Rail tragedy at Hyde

4 June 1943

At 1.45 p.m. on Friday 4 June 1943 the Cromwell–Dunedin express, travelling at speed, derailed while rounding a curve near Hyde in Central Otago. Twenty-one passengers were killed and 47 injured in what was then New Zealand’s worst-ever rail accident. The driver was later found guilty of manslaughter.

The train was carrying 113 passengers, many of them bound for the Winter Show in Dunedin or the Wingatui races (it was the start of King’s Birthday weekend). When locomotive Ab 782 left the rails, all seven carriages followed. Four of them telescoped together and several were smashed to pieces. Fortunately the crash exploded the boiler and doused the engine fire, which would otherwise probably have ignited all the carriages. The survivors did what they could for each other until help arrived at the scene 90 minutes after the accident. Rescue work continued through the night.

The board of inquiry into the accident found that the locomotive had entered the bend at perhaps 70 miles (112 km) per hour, though the speed limit for that section of track was 48 km per hour.

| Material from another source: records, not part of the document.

Relaxed structures: AuAg8In3

In AuAg8In3, one Ag atom in 32 (site 7 of 8) was replaced by Li, Ni or Cd. All runs used one cell of 48 atoms, in which the atoms and the lattice relaxed.

AuAg8In3 (P3m1), relaxed in HSE06:
{"group": "P3m1", "cell": {"a": 3.067, "c": 28.308}, "sites": [["Ag", "1a", 0, 0, 0.006], ["Ag", "1a", 0, 0, 0.3296], ["Ag", "1a", 0, 0, 0.6644], ["Ag", "1a", 0, 0, 0.8354], ["Ag", "1b", "1/3", "2/3", 0.0872], ["Ag", "1b", "1/3", "2/3", 0.4108], ["Ag", "1c", "2/3", "1/3", 0.2484], ["Ag", "1c", "2/3", "1/3", 0.5829], ["Au", "1a", 0, 0, 0.1679], ["In", "1a", 0, 0, 0.4968], ["In", "1b", "1/3", "2/3", 0.7495], ["In", "1c", "2/3", "1/3", 0.9212]]}

Li substituting for Ag (site 7 of 8) in AuAg8In3 (P3m1), 1 in 32, relaxed in r2SCAN:
{"group": "P3m1", "cell": {"a": 6.097, "c": 28.06}, "sites": [["Ag", "1a", 0, 0, 0.1644], ["Ag", "1a", 0, 0, 0.6702], ["Ag", "1a", 0, 0, 0.9935], ["Ag", "1b", "1/3", "2/3", 0.4164], ["Ag", "1b", "1/3", "2/3", 0.751], ["Ag", "1c", "2/3", "1/3", 0.5898], ["Ag", "1c", "2/3", "1/3", 0.9127], ["Ag", "3d", 0.0003, 0.5002, 0.6704], ["Ag", "3d", 0.0005, 0.5002, 0.336], ["Ag", "3d", 0.0006, 0.5003, 0.1653], ["Ag", "3d", 0.1667, 0.3334, 0.5895], ["Ag", "3d", 0.1668, 0.3336, 0.9127], ["Ag", "3d", 0.3317, 0.1659, 0.4163], ["Ag", "3d", 0.3336, 0.1668, 0.751], ["Ag", "3d", 0.5001, 0.0001, 0.9935], ["Au", "1a", 0, 0, 0.8317], ["Au", "3d", 0.5, 0.0001, 0.8318], ["In", "1a", 0, 0, 0.5029], ["In", "1b", "1/3", "2/3", 0.0788], ["In", "1c", "2/3", "1/3", 0.2515], ["In", "3d", 0.0002, 0.5001, 0.5031], ["In", "3d", 0.1657, 0.3313, 0.2514], ["In", "3d", 0.3336, 0.1668, 0.0789], ["Li", "1a", 0, 0, 0.338]]}

Li substituting for Ag (site 7 of 8) in AuAg8In3 (P3m1), 1 in 32, relaxed in PBEsol:
{"group": "P3m1", "cell": {"a": 6.016, "c": 27.788}, "sites": [["Ag", "1a", 0, 0, 0.1644], ["Ag", "1a", 0, 0, 0.6701], ["Ag", "1a", 0, 0, 0.9937], ["Ag", "1b", "1/3", "2/3", 0.4166], ["Ag", "1b", "1/3", "2/3", 0.7509], ["Ag", "1c", "2/3", "1/3", 0.5895], ["Ag", "1c", "2/3", "1/3", 0.9126], ["Ag", "3d", 0.0003, 0.5001, 0.3359], ["Ag", "3d", 0.0003, 0.5002, 0.6702], ["Ag", "3d", 0.0006, 0.5003, 0.1653], ["Ag", "3d", 0.1667, 0.3333, 0.5892], ["Ag", "3d", 0.1668, 0.3335, 0.9126], ["Ag", "3d", 0.3324, 0.1662, 0.4167], ["Ag", "3d", 0.3335, 0.1668, 0.7509], ["Ag", "3d", 0.5001, 0.0001, 0.9937], ["Au", "1a", 0, 0, 0.8317], ["Au", "3d", 0.5, 0, 0.8317], ["In", "1a", 0, 0, 0.5029], ["In", "1b", "1/3", "2/3", 0.0787], ["In", "1c", "2/3", "1/3", 0.2515], ["In", "3d", 0.0002, 0.5001, 0.5031], ["In", "3d", 0.1656, 0.3312, 0.2515], ["In", "3d", 0.3336, 0.1668, 0.0788], ["Li", "1a", 0, 0, 0.3387]]}

Li substituting for Ag (site 7 of 8) in AuAg8In3 (P3m1), 1 in 32, relaxed in HSE06:
{"group": "P3m1", "cell": {"a": 6.136, "c": 28.235}, "sites": [["Ag", "1a", 0, 0, 0.1644], ["Ag", "1a", 0, 0, 0.6701], ["Ag", "1a", 0, 0, 0.9944], ["Ag", "1b", "1/3", "2/3", 0.4162], ["Ag", "1b", "1/3", "2/3", 0.7516], ["Ag", "1c", "2/3", "1/3", 0.5891], ["Ag", "1c", "2/3", "1/3", 0.9129], ["Ag", "3d", 0.0003, 0.5002, 0.6703], ["Ag", "3d", 0.0005, 0.5003, 0.3352], ["Ag", "3d", 0.0007, 0.5004, 0.1651], ["Ag", "3d", 0.1667, 0.3333, 0.5888], ["Ag", "3d", 0.1668, 0.3335, 0.9129], ["Ag", "3d", 0.3328, 0.1664, 0.4163], ["Ag", "3d", 0.3338, 0.1669, 0.7515], ["Ag", "3d", 0.5001, 0.0003, 0.9943], ["Au", "1a", 0, 0, 0.832], ["Au", "3d", 0, 0.5, 0.8321], ["In", "1a", 0, 0, 0.5025], ["In", "1b", "1/3", "2/3", 0.0789], ["In", "1c", "2/3", "1/3", 0.2511], ["In", "3d", 0.0003, 0.5002, 0.5029], ["In", "3d", 0.1655, 0.3311, 0.251], ["In", "3d", 0.3336, 0.1668, 0.0792], ["Li", "1a", 0, 0, 0.3377]]}

Ni substituting for Ag (site 7 of 8) in AuAg8In3 (P3m1), 1 in 32, relaxed in r2SCAN:
{"group": "P3m1", "cell": {"a": 6.088, "c": 27.973}, "sites": [["Ag", "1a", 0, 0, 0.1671], ["Ag", "1a", 0, 0, 0.6696], ["Ag", "1a", 0, 0, 0.9946], ["Ag", "1b", "1/3", "2/3", 0.4161], ["Ag", "1b", "1/3", "2/3", 0.7508], ["Ag", "1c", "2/3", "1/3", 0.5885], ["Ag", "1c", "2/3", "1/3", 0.9136], ["Ag", "3d", 0.0002, 0.5001, 0.9948], ["Ag", "3d", 0.0028, 0.5014, 0.1673], ["Ag", "3d", 0.1669, 0.3338, 0.9136], ["Ag", "3d", 0.1675, 0.335, 0.5885], ["Ag", "3d", 0.317, 0.1585, 0.4128], ["Ag", "3d", 0.3329, 0.1665, 0.7508], ["Ag", "3d", 0.5001, 0.0002, 0.6698], ["Ag", "3d", 0.5008, 0.0016, 0.3361], ["Au", "1a", 0, 0, 0.8322], ["Au", "3d", 0.5001, 0.0002, 0.832], ["In", "1a", 0, 0, 0.5024], ["In", "1b", "1/3", "2/3", 0.0807], ["In", "1c", "2/3", "1/3", 0.2508], ["In", "3d", 0.1649, 0.3299, 0.2547], ["In", "3d", 0.3335, 0.1668, 0.0806], ["In", "3d", 0.5008, 0.0016, 0.5008], ["Ni", "1a", 0, 0, 0.3285]]}

Ni substituting for Ag (site 7 of 8) in AuAg8In3 (P3m1), 1 in 32, relaxed in PBEsol:
{"group": "P3m1", "cell": {"a": 6.007, "c": 27.698}, "sites": [["Ag", "1a", 0, 0, 0.167], ["Ag", "1a", 0, 0, 0.6694], ["Ag", "1a", 0, 0, 0.9947], ["Ag", "1b", "1/3", "2/3", 0.4165], ["Ag", "1b", "1/3", "2/3", 0.7506], ["Ag", "1c", "2/3", "1/3", 0.5881], ["Ag", "1c", "2/3", "1/3", 0.9134], ["Ag", "3d", 0.0001, 0.5, 0.9949], ["Ag", "3d", 0.0025, 0.5013, 0.1672], ["Ag", "3d", 0.1669, 0.3337, 0.9134], ["Ag", "3d", 0.1673, 0.3347, 0.5881], ["Ag", "3d", 0.3193, 0.1597, 0.4137], ["Ag", "3d", 0.333, 0.1665, 0.7506], ["Ag", "3d", 0.5001, 0.0003, 0.6695], ["Ag", "3d", 0.5007, 0.0013, 0.3361], ["Au", "1a", 0, 0, 0.8321], ["Au", "3d", 0.5001, 0.0001, 0.8319], ["In", "1a", 0, 0, 0.5023], ["In", "1b", "1/3", "2/3", 0.0805], ["In", "1c", "2/3", "1/3", 0.2511], ["In", "3d", 0.165, 0.3299, 0.2547], ["In", "3d", 0.3335, 0.1667, 0.0805], ["In", "3d", 0.5007, 0.0014, 0.5009], ["Ni", "1a", 0, 0, 0.3299]]}

Ni substituting for Ag (site 7 of 8) in AuAg8In3 (P3m1), 1 in 32, relaxed in HSE06:
{"group": "P3m1", "cell": {"a": 6.124, "c": 28.165}, "sites": [["Ag", "1a", 0, 0, 0.167], ["Ag", "1a", 0, 0, 0.6695], ["Ag", "1a", 0, 0, 0.9956], ["Ag", "1b", "1/3", "2/3", 0.4157], ["Ag", "1b", "1/3", "2/3", 0.7514], ["Ag", "1c", "2/3", "1/3", 0.5878], ["Ag", "1c", "2/3", "1/3", 0.914], ["Ag", "3d", 0.0003, 0.5001, 0.9958], ["Ag", "3d", 0.0027, 0.5014, 0.1674], ["Ag", "3d", 0.1669, 0.3337, 0.914], ["Ag", "3d", 0.1674, 0.3348, 0.5877], ["Ag", "3d", 0.3183, 0.1592, 0.4126], ["Ag", "3d", 0.3333, 0.1667, 0.7514], ["Ag", "3d", 0.5001, 0.0002, 0.6697], ["Ag", "3d", 0.5007, 0.0014, 0.3354], ["Au", "1a", 0, 0, 0.8326], ["Au", "3d", 0.5, 0.0001, 0.8325], ["In", "1a", 0, 0, 0.5017], ["In", "1b", "1/3", "2/3", 0.0812], ["In", "1c", "2/3", "1/3", 0.2507], ["In", "3d", 0.1649, 0.3298, 0.2543], ["In", "3d", 0.3336, 0.1668, 0.081], ["In", "3d", 0.5007, 0.0015, 0.5004], ["Ni", "1a", 0, 0, 0.326]]}

Cd substituting for Ag (site 7 of 8) in AuAg8In3 (P3m1), 1 in 32, relaxed in r2SCAN:
{"group": "P3m1", "cell": {"a": 6.105, "c": 28.17}, "sites": [["Ag", "1a", 0, 0, 0.1634], ["Ag", "1a", 0, 0, 0.6708], ["Ag", "1a", 0, 0, 0.9921], ["Ag", "1b", "1/3", "2/3", 0.4186], ["Ag", "1b", "1/3", "2/3", 0.7511], ["Ag", "1c", "2/3", "1/3", 0.5903], ["Ag", "1c", "2/3", "1/3", 0.9117], ["Ag", "3d", 0.0001, 0.5, 0.9922], ["Ag", "3d", 0.0007, 0.5004, 0.3369], ["Ag", "3d", 0.1663, 0.3327, 0.5904], ["Ag", "3d", 0.1666, 0.3333, 0.9117], ["Ag", "3d", 0.3334, 0.1667, 0.7511], ["Ag", "3d", 0.3398, 0.1699, 0.4196], ["Ag", "3d", 0.5, 0.0001, 0.6707], ["Ag", "3d", 0.5006, 0.0013, 0.1635], ["Au", "1a", 0, 0, 0.8313], ["Au", "3d", 0.5, 0, 0.8313], ["Cd", "1a", 0, 0, 0.3409], ["In", "1a", 0, 0, 0.5042], ["In", "1b", "1/3", "2/3", 0.0775], ["In", "1c", "2/3", "1/3", 0.2511], ["In", "3d", 0.0005, 0.5003, 0.5051], ["In", "3d", 0.1672, 0.3345, 0.2493], ["In", "3d", 0.3333, 0.1667, 0.0774]]}

Cd substituting for Ag (site 7 of 8) in AuAg8In3 (P3m1), 1 in 32, relaxed in PBEsol:
{"group": "P3m1", "cell": {"a": 6.028, "c": 27.856}, "sites": [["Ag", "1a", 0, 0, 0.1634], ["Ag", "1a", 0, 0, 0.6707], ["Ag", "1a", 0, 0, 0.9925], ["Ag", "1b", "1/3", "2/3", 0.4186], ["Ag", "1b", "1/3", "2/3", 0.7511], ["Ag", "1c", "2/3", "1/3", 0.5901], ["Ag", "1c", "2/3", "1/3", 0.9118], ["Ag", "3d", 0, 0.5, 0.9925], ["Ag", "3d", 0.0007, 0.5004, 0.3366], ["Ag", "3d", 0.1664, 0.3327, 0.5901], ["Ag", "3d", 0.1666, 0.3332, 0.9118], ["Ag", "3d", 0.3334, 0.1667, 0.751], ["Ag", "3d", 0.3395, 0.1697, 0.4197], ["Ag", "3d", 0.5, 0, 0.6706], ["Ag", "3d", 0.5006, 0.0011, 0.1635], ["Au", "1a", 0, 0, 0.8313], ["Au", "3d", 0.5, 0, 0.8314], ["Cd", "1a", 0, 0, 0.3408], ["In", "1a", 0, 0, 0.5042], ["In", "1b", "1/3", "2/3", 0.0774], ["In", "1c", "2/3", "1/3", 0.2511], ["In", "3d", 0.0006, 0.5003, 0.505], ["In", "3d", 0.1672, 0.3344, 0.2493], ["In", "3d", 0.3334, 0.1667, 0.0774]]}

Cd substituting for Ag (site 7 of 8) in AuAg8In3 (P3m1), 1 in 32, relaxed in HSE06:
{"group": "P3m1", "cell": {"a": 6.142, "c": 28.358}, "sites": [["Ag", "1a", 0, 0, 0.1636], ["Ag", "1a", 0, 0, 0.6706], ["Ag", "1a", 0, 0, 0.9931], ["Ag", "1b", "1/3", "2/3", 0.4184], ["Ag", "1b", "1/3", "2/3", 0.7516], ["Ag", "1c", "2/3", "1/3", 0.5894], ["Ag", "1c", "2/3", "1/3", 0.912], ["Ag", "3d", 0.0001, 0.5001, 0.9931], ["Ag", "3d", 0.0005, 0.5002, 0.3361], ["Ag", "3d", 0.1664, 0.3328, 0.5895], ["Ag", "3d", 0.1666, 0.3333, 0.9119], ["Ag", "3d", 0.3334, 0.1667, 0.7516], ["Ag", "3d", 0.3393, 0.1697, 0.4194], ["Ag", "3d", 0.5, 0.0001, 0.6705], ["Ag", "3d", 0.5006, 0.0012, 0.1636], ["Au", "1a", 0, 0, 0.8317], ["Au", "3d", 0.5, 0.0001, 0.8317], ["Cd", "1a", 0, 0, 0.3404], ["In", "1a", 0, 0, 0.5038], ["In", "1b", "1/3", "2/3", 0.078], ["In", "1c", "2/3", "1/3", 0.2507], ["In", "3d", 0.0004, 0.5002, 0.5045], ["In", "3d", 0.1672, 0.3345, 0.2491], ["In", "3d", 0.3333, 0.1667, 0.0779]]}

It ruled that engine driver John Corcoran had committed a ‘serious dereliction of duty’. He was subsequently found guilty of manslaughter in the Dunedin Supreme Court and sentenced to three years’ reformative detention. Some have argued that Corcoran, fatigued after working long hours, was a scapegoat for a Railways Department happy to absolve itself of any blame.

The Hyde derailment remains the second-worst rail disaster in New Zealand’s history. It is surpassed only by the Tangiwai tragedy on Christmas Eve 1953, in which 151 lives were lost.